Five hatcheries in the Central Valley produce chinook salmon smolts for release in the wild. Scientists hope to improve returns of adults. Dick Pool/Proll-Troll Fishing Products
In all, California Sea Grant awarded about $1.4 million to support nine new projects, all of which were reviewed by outside experts for their scientific merit and relevance to current marine issues. Most of the awards also include support for graduate students. The 2-to-3-year projects are slated to begin in February.
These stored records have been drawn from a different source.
Calculated properties

HgP<sub>2</sub> (space group Pna2<sub>1</sub>), under uniaxial strain of +1.5% in the [001] direction
functional: PBEsol
ε(0): 16.0

RbAg<sub>2</sub>RhF<sub>6</sub> (space group R-3)
functional: r2SCAN
ε(0): 6.1

rock-salt CaO
functional: r2SCAN+D4
ε(0): 13.8
measured: static permittivity = 11.95 (298 K)

orthorhombic YAlO<sub>3</sub>, biaxially strained by -2.4% in the (001) plane, cell otherwise fixed
functional: r2SCAN
ε(0): 15.3
measured: unstrained YAlO3 (Pnma): static permittivity = 16 (298 K)

ReO3-type AlF<sub>3</sub>
functional: r2SCAN
ε(0): 4.6
measured: AlF3 (R-3c): static permittivity = 6

SrGeS2 (space group Pm)
functional: PBEsol
remark: doubtful
ε(0): 25.2

vacancy-ordered double perovskite Cs<sub>2</sub>TiCl<sub>6</sub>
functional: PBEsol
ε(0): 6.9

SrBa2PbTeSe3 (space group Pm)
functional: PBEsol
ε(0): 24.7

AlGa3O4 (space group C2)
functional: r2SCAN
ε(0): 15.8

NaAg<sub>3</sub>ZrSe<sub>4</sub> (space group P-43m), biaxially strained by +2% in the (111) plane, cell otherwise fixed
functional: PBEsol
ε(0): 7.7

MgCd<sub>3</sub>SeTe<sub>3</sub> (space group Pmm2)
functional: r2SCAN
ε(0): 9.7

YNbO4 (space group Cmcm)
functional: r2SCAN
ε(0): 10.1

B<sub>3</sub>As<sub>2</sub>Sb (space group Imm2), (010) plane strained biaxially by +2.4%
functional: PBEsol
remark: doubtful
ε(0): 11.1

Ag<sub>3</sub>NbS<sub>3</sub>Se (space group R3m)
functional: PBEsol
ε(0): 5.9

Ga<sub>2</sub>Al<sub>2</sub>BP<sub>5</sub> (space group R3m)
functional: r2SCAN
remark: doubtful
ε(0): 10.4

BAl<sub>4</sub>As<sub>5</sub> (space group I-4)
functional: PBEsol
ε(0): 12.1

K<sub>3</sub>H<sub>3</sub>BrCl<sub>2</sub>I<sub>3</sub> (space group P1)
functional: r2SCAN
ε(0): 5.1

AlGa<sub>3</sub>P<sub>2</sub>Sb<sub>2</sub> (space group C2), biaxially strained by -3% in the (100) plane, cell otherwise fixed
functional: PBEsol
remark: doubtful
ε(0): 14.2

Mg2Zn3Te5 (space group I-4m2), +0.75% uniaxial strain along [110]
functional: r2SCAN
ε(0): 9.2

Na<sub>2</sub>LaScSeS<sub>3</sub> (space group Pm), (010) plane strained biaxially by +2%
functional: r2SCAN
ε(0): 19.2

Mg<sub>2</sub>TiGeO<sub>6</sub> (space group C2/m), fixed Mg<sub>2</sub>SiGeO<sub>6</sub> cell
functional: PBEsol
remark: doubtful: two programs disagree under PBEsol
ε(0): 92.5

NaNCO (space group R-3), on the lattice of AgNCO
functional: PBEsol
ε(0): 3.8

NaHClBr (space group Cm), (100) plane strained biaxially by +1.5%
functional: PBEsol
ε(0): 7.8

Ba2ZrSnO6 (space group Fm-3m), at 1.5 GPa
functional: r2SCAN
ε(0): 23.4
Computed values

Al2Sn3N4 (P-3m1) by r2SCAN+rVV10 => crystallographic density Dx 6.05 g/cm3, energy relative to the most stable decomposition products 218 meV atom⁻¹, cohesive energy per atom 4.66 eV per atom, N(EF) 0.19 per eV per atom
Fe2TiSi (Fm-3m), temperature: 300, grain: 50 by HSE06 => c-axis κl at T = 300 K obtained by solving the BTE at the HSE06 level 98.75 W/(m K)
Zn2MoSiN4 (Pc) by r2SCAN => calculated direct gap Eg^dir 0.76 eV
NiZr2O5 (P-1) by r2SCAN+U => maximum local magnetic moment 1.66 Bohr magnetons, net magnetization 0.00 T, magnetic energy difference ΔE = E_other − EFM (lowest-energy other order) -61 meV per magnetic atom
CaFeCo8Si4 (I4/mcm) by r2SCAN => ΔEf -0.3 eV per atom
GaMo3N5 (Pna21) by r2SCAN+rVV10 => crystallographic density Dx 7.29 g/cm3, energy relative to the most stable decomposition products 75 meV atom⁻¹, cohesive energy per atom 5.57 eV per atom, N(EF) 0.07 per eV per atom
Al2GeSiTe6 (R3) by r2SCAN+rVV10 => ΔEf -0.2 eV per atom
triiron nitride (C2221) by r2SCAN => cell volume per atom 10 A^3/atom; vs measured: Fe3N (P6322): volume 10.58 Å³/atom (diffraction)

“We are very excited by the award and its potential to help guide management,” says Stephanie Carlson, an assistant professor of fish ecology at the Department of Environmental Science, Policy and Management, UC Berkeley.
Carlson, a first-time Sea Grant investigator, studies the dynamics of Pacific salmonids, their ecology and evolution, and the factors influencing their persistence. Some of her recent work has led her to believe that hatchery practices in the Central Valley may be contributing to boom-bust cycles in salmon returns. Managers currently release large numbers of salmon smolts directly into San Francisco Bay in a big pulse, creating a lottery effect, potentially, whereby lots of smolts risk entering the sea when food resources are scarce.
With Sea Grant support, she and colleagues at UC Santa Cruz and NOAA Fisheries will explore whether it might be possible to plan hatchery releases to coincide or “match” with the timing of the spring phytoplankton bloom, which ultimately generates krill, a staple for young salmon.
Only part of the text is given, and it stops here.